### TASK STATEMENT
Your answer should be the lines below from the one holding "average distance from the Au" through the one holding "V/N: 23.3 A^3/atom", copied exactly and with nothing else.

START EXCERPTED DATA

DFT results

## AgCo3Al4 in P4/mmm
r²SCAN results
electronic DOS in a window of about ±0.2 eV centered on the Fermi energy: 0.449 states/eV per atom
GH: 78.92 GPa
E_VRH: 203.0 GPa
second-order elastic constant C11: 295.8 GPa
second-order elastic constant C12: 85.58 GPa
second-order elastic constant C13: 132.7 GPa

## Sc5Ag4Al in P4/mmm
PBEsol results
minimum optical phonon frequency ω_min at the Γ point (imaginary modes negative): 55.10 cm^-1

## GaB2As3 in P63mc
PBEsol results
electronic DOS in a window of about ±0.4 eV centered on the Fermi energy: 0.109 states/eV per atom

## AlAsHf₂Ni₂ in I-42d, +2% uniaxial strain along [001], other dimensions held
PBEsol results
directionally averaged hole effective mass (harmonic mean): 0.542 m0
E_strain: 4.922 meV per atom
stress along the uniaxial loading direction (positive for tension): 4.679 GPa

## AlLiSe₂ in Aem2
PBEsol results
calculated Eg: 1.67 eV
experimental value: AlLiSe2 (Pna21): band gap 3.6 eV (powder, optical band gap)

## AgW₄ in I4/m
r2SCAN+SOC results
calculated Eg: 0.00 eV

## CoSi₂Sn₂ in C2/m
TM results
remark: doubtful: it includes the strain energy of another functional's geometry
formation enthalpy: -0.04 eV per atom

## Mo₁₅Nb in Pm-3m
PBEsol results
minimum optical phonon frequency ω_min at the Γ point (imaginary modes negative): 146.5 cm^-1

## As₂Ca₃La₃PS₃ in Cm, on the lattice of Ca3Y3As2PS3
TM results
calculated lowest direct band-gap energy E_dir: 0.758 eV

## GeTeF6 in R-3, at 10 GPa
PBEsol results
mass per unit volume: 4.979 g/cm^3
mean nearest-neighbour distance: 2.076 Å
smallest first-neighbour distance of fluorine: 2.065 Å
maximum distance from F to its first-shell neighbors: 2.155 Å
relative change in volume ΔV/V0: -33.42 %

## Hf₅Ru in P4/mmm, on the lattice of Nb5Ru
PBEsol+DMFT results
long-time d-shell moment in the paramagnet (maximum over sites): 0.104 Bohr magnetons
maximum instantaneous local moment of a d shell: 1.470 Bohr magnetons
mass enhancement m*/m: 1.020

## CrVO4-type PVO4 in Cmcm, spins up-down-up-down
LDA results
max. atomic spin moment ms: 1.729 Bohr magnetons
E − E(FM start): -17.05 meV per V atom
experimental value: PVO4 (Cmcm): ordered moment 0.8 μB (for V, 2 K, neutron powder diffraction)

## CdZnHfSe4 in I-4
PET-OMat-S (machine-learned potential) results
GH: 12.16 GPa
E_VRH: 30.98 GPa
second-order elastic constant C11: 33.61 GPa
second-order elastic constant C12: 16.14 GPa
second-order elastic constant C13: 18.10 GPa
second-order elastic constant C33: 34.36 GPa

## AsInMn₂Pd₄ in R-3m
r²SCAN results
calculated Eg: 0.00 eV

## SSc₅Se₄Si in C2/m, -2% biaxial strain in the (001) plane
v2-sregTM results
calculated Eg: 0.00 eV

## Se₂Te₄V₃ in P3m1
r2SCAN+D3(BJ) results
electronic DOS in a window of about ±0.2 eV centered on the Fermi energy: 0.213 states/eV per atom
spin polarization near the Fermi level: 39.59 %
max. atomic spin moment ms: 1.305 Bohr magnetons

## ordered Ca₂Mg₀.₅Cd₀.₅PAs in Cm, -0.5% biaxial strain in the (001) plane
r²SCAN results
directionally averaged hole effective mass (harmonic mean): 0.544 m0
E_strain: 0.476 meV per atom
average in-plane stress (tensile positive): -0.561 GPa

## LaMnP₂Ru in F222
SevenNet-l3i5 (machine-learned potential) results
GH: 33.11 GPa
E_VRH: 88.31 GPa
frequency of the highest optical mode at Γ in the computed cell: 377.9 cm^-1
energy relative to the I-4m2 ordering: -14.34 meV per atom
VRH Poisson's ratio: 0.334
longitudinal sound velocity vl (polycrystalline): 4.388 km/s

## Mg₈RhU₂ in P4/mmm
PBEsol results
mass per unit volume: 5.108 g/cm^3
mean nearest-neighbour distance: 2.963 Å
length of lattice vector a: 4.523 Å
unit cell dimension c: 12.29 Å
average distance from the Mg site to its first coordination shell: 3.174 Å

## ordered Mg₀.₂₅Cd₀.₇₅S₀.₂₅Se₀.₇₅ in P3m1
HSE06 results
V/N: 27.4 A^3/atom

## Pd2Bi in Cmc21
r2SCAN+SOC results
V/N: 19.1 A^3/atom

## BaMnNa₂O₈P₂ in P-3m1
PBEsol results
formation enthalpy: -2.42 eV per atom

## MnNi2 in C2/m, +1.5% uniaxial strain along [010]
PET-OMat-S (machine-learned potential) results
V/N: 10.7 A^3/atom

## AlCrO₂Zr₆ in Amm2, at 8 GPa
WC results
electronic DOS in a window of about ±0.2 eV centered on the Fermi energy: 0.693 states/eV per atom

## Au2CdSiTe4 in I-42m
PBEsol results
mass per unit volume: 7.183 g/cm^3
mean nearest-neighbour distance: 2.632 Å
length of lattice vector a: 6.284 Å
unit cell dimension c: 12.23 Å
average distance from the Au site to its 4 nearest neighbors: 2.695 Å

## Cd4Bi2O in I4/mmm, on the lattice of Ca4Bi2O
LDA results
electronic DOS in a window of about ±0.2 eV centered on the Fermi energy: 0.454 states/eV per atom

## HfS₇SeSn₃ in R3m, -1.6% biaxial strain in the (0001) plane
HSE06 results
V/N: 23.3 A^3/atom

## Hg₃Pd₄Ta₂ in C2/m
HSE06 results
remark: doubtful: it includes the strain energy of another functional's geometry
formation enthalpy: -0.14 eV per atom

## Ni3Sn in P63/mmc, +2% uniaxial strain along [11-20]
PBEsol results
electronic DOS in a window of about ±0.2 eV centered on the Fermi energy: 0.609 states/eV per atom
E_strain: 3.085 meV per atom
stress along the uniaxial loading direction (positive for tension): 3.912 GPa

## TaGe2 in P6222
r²SCAN results
length of lattice vector a: 4.968 Å
unit cell dimension c: 6.752 Å
mass per unit volume: 11.26 g/cm^3
mean nearest-neighbour distance: 2.662 Å
experimental value: a = 4.948 Å (CrSi2 type), density 11.392 g/cm³ (CrSi2 type, X-ray density)

## ordered Mg₀.₇₅Zn₀.₂₅S₀.₂₅Te₀.₇₅ in R3m
PET-OMat-S (machine-learned potential) results
second-order elastic constant C44: 13.43 GPa
VRH Poisson's ratio: 0.333
longitudinal sound velocity vl (polycrystalline): 3.968 km/s
polycrystalline transverse sound velocity: 1.986 km/s
ΘD (elastic): 213.0 K

## HfSb in P4/nmm
PET-OMat-S (machine-learned potential) results
energy per atom referenced to the P63/mmc structure: -56.56 meV per atom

END EXCERPTED DATA

### EXERCISE RESPONSE
average distance from the Au site to its 4 nearest neighbors: 2.695 Å

## Cd4Bi2O in I4/mmm, on the lattice of Ca4Bi2O
LDA results
electronic DOS in a window of about ±0.2 eV centered on the Fermi energy: 0.454 states/eV per atom

## HfS₇SeSn₃ in R3m, -1.6% biaxial strain in the (0001) plane
HSE06 results
V/N: 23.3 A^3/atom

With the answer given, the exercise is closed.